(Directions for this task): Which three languages have language-specific lowercase filters that the lowercase token filter gives access to, according to the page on the lowercase token filter?

(Extract to read):
_ _ _ _ _ _ _

Lowercase token filter
Lowercase token filter
Changes token text to lowercase. For example, you can use the lowercase
filter to change THE Lazy DoG
to the lazy dog
.
In addition to a default filter, the lowercase
token filter provides access to Lucene’s language-specific lowercase filters for Greek, Irish, and Turkish.
Example
The following analyze API request uses the default lowercase
filter to change the THE Quick FoX JUMPs
to lowercase:
resp = client.indices.analyze(
tokenizer="standard",
filter=[
"lowercase"
],
text="THE Quick FoX JUMPs",
)
print(resp)
response = client.indices.analyze(
body: {
tokenizer: 'standard',
filter: [
'lowercase'
],
text: 'THE Quick FoX JUMPs'
}
)
puts response
const response = await client.indices.analyze({
tokenizer: "standard",
filter: ["lowercase"],
text: "THE Quick FoX JUMPs",
});
console.log(response);
GET _analyze
{
"tokenizer" : "standard",
"filter" : ["lowercase"],
"text" : "THE Quick FoX JUMPs"
}
The filter produces the following tokens:
[ the, quick, fox, jumps ]
Add to an analyzer
The following create index API request uses the lowercase
filter to configure a new custom analyzer.

_ _ _ _ _ _ _

(Information provided):
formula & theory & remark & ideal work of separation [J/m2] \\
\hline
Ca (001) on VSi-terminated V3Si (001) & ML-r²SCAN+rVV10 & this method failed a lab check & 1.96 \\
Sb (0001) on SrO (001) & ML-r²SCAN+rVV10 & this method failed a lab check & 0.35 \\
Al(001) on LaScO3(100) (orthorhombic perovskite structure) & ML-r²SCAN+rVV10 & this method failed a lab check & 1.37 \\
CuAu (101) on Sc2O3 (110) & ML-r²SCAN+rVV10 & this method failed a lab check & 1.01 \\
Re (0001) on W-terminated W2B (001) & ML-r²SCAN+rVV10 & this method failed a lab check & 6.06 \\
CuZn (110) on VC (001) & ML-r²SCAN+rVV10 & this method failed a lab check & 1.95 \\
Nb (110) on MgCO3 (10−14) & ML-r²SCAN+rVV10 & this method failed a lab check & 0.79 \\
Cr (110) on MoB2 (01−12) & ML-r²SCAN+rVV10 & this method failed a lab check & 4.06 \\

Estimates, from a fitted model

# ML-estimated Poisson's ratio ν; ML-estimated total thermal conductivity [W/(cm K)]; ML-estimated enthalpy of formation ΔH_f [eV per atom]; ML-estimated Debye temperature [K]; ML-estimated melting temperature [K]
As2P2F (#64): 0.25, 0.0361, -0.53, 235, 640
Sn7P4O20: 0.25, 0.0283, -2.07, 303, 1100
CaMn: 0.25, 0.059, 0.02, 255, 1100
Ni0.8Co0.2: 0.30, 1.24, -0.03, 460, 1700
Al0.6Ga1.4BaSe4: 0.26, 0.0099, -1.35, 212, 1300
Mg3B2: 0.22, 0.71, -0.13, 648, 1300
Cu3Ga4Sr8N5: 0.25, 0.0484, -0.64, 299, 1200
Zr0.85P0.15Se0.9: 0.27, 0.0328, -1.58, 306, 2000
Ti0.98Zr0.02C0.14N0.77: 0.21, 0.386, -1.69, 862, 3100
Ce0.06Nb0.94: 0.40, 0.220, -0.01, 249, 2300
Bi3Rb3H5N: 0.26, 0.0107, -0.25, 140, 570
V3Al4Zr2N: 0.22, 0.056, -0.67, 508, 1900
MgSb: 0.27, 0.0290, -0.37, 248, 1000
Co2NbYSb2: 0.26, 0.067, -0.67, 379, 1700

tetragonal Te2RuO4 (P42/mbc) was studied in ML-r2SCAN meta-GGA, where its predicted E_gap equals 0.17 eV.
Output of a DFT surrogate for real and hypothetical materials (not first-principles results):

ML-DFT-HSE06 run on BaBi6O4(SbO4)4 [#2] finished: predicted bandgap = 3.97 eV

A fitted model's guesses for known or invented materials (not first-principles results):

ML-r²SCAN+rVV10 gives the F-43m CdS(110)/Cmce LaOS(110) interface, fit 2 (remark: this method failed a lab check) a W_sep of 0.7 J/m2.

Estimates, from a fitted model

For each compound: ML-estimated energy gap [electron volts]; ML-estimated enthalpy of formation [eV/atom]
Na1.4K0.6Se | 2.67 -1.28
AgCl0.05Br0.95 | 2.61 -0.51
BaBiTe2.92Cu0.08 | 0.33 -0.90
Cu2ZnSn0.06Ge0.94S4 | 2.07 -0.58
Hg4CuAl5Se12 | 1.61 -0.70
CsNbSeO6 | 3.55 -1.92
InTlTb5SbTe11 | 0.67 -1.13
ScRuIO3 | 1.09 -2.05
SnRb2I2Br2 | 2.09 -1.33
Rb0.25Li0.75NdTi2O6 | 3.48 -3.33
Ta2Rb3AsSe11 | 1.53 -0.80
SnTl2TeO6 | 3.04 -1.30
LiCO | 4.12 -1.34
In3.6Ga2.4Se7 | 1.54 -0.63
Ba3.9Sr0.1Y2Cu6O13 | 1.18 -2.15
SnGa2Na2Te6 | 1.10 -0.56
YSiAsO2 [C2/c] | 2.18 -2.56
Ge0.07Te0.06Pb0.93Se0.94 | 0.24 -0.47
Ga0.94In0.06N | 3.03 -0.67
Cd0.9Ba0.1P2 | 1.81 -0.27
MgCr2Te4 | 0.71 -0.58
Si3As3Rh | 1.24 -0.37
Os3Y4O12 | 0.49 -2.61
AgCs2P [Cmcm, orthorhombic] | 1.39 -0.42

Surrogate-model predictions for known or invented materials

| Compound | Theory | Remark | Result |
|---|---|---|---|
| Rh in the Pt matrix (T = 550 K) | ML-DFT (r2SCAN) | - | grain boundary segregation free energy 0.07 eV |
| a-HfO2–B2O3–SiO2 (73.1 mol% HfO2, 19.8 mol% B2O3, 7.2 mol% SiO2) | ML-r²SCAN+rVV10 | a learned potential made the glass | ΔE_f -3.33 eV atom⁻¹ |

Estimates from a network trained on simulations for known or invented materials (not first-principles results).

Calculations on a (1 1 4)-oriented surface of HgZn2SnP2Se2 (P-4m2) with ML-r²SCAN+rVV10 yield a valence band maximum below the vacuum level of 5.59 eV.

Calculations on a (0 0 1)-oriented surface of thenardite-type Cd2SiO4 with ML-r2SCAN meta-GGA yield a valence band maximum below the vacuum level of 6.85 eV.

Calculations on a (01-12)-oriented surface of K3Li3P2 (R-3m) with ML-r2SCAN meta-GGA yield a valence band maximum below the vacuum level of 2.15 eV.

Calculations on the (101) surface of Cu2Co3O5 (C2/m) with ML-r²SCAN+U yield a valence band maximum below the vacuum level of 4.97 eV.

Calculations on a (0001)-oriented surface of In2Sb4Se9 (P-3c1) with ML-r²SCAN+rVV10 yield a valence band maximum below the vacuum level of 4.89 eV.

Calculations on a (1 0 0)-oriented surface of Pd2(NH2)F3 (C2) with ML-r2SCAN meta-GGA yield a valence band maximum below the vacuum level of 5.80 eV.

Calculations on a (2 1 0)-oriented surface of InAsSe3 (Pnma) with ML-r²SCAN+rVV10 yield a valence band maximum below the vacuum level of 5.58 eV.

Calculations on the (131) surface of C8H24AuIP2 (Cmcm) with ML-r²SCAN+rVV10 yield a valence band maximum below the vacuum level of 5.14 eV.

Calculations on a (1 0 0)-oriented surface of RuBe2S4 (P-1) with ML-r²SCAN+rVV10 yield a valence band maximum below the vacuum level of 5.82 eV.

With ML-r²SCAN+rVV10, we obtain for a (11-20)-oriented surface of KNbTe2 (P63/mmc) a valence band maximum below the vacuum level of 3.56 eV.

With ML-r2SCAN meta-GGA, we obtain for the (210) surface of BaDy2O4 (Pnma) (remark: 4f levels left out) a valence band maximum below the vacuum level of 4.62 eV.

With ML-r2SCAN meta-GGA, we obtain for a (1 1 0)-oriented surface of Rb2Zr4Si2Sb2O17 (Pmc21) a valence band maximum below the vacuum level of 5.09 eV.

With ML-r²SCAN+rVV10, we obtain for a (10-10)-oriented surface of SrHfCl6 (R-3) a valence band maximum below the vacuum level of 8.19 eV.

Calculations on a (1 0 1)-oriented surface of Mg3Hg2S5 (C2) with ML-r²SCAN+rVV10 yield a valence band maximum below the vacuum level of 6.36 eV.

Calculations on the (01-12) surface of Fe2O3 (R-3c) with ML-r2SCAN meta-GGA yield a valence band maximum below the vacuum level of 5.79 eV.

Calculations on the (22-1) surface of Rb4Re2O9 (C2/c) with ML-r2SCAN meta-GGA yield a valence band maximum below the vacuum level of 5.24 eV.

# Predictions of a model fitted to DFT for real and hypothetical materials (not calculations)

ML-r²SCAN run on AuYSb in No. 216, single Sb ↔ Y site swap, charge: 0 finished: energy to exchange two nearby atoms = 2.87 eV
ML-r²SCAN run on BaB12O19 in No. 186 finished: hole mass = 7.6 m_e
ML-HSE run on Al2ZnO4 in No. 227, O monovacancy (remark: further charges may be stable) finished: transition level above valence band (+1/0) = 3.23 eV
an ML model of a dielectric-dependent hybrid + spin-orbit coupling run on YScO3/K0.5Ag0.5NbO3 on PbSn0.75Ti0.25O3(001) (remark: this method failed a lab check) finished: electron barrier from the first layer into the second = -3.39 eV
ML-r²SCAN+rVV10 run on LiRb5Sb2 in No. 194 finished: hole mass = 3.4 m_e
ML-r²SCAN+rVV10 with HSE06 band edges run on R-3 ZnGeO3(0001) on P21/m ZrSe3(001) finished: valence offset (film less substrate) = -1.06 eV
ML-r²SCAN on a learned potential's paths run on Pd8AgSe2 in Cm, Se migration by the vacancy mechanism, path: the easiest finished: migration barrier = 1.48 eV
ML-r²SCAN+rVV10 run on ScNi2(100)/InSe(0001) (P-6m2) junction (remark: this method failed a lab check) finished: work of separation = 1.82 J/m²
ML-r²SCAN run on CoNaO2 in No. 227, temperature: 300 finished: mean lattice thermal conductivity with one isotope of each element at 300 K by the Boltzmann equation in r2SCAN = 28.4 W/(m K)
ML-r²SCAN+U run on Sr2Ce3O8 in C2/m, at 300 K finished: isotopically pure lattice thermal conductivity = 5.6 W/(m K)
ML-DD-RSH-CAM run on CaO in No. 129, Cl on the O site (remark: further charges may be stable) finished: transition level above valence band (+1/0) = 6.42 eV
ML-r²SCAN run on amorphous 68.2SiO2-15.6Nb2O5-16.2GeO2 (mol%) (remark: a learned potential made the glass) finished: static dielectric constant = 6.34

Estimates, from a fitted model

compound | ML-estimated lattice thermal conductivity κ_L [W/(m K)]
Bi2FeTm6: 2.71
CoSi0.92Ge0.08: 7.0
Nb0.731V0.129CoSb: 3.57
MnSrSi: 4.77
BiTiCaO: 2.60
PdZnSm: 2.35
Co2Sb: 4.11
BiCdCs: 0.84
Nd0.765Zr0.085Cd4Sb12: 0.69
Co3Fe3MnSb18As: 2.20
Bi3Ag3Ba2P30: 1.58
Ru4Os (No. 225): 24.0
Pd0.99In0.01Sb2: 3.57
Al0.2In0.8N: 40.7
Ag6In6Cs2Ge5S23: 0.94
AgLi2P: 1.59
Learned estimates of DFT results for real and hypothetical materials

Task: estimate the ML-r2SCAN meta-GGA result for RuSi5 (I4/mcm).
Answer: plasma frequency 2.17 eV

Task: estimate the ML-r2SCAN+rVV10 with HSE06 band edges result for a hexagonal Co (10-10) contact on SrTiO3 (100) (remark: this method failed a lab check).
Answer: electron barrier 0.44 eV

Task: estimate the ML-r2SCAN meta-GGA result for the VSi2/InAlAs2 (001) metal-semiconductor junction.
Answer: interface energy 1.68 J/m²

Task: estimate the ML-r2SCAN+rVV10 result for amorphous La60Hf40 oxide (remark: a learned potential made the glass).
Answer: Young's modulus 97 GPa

_ _ _ _ _ _ _

(Result for this task): Greek, Irish, and Turkish.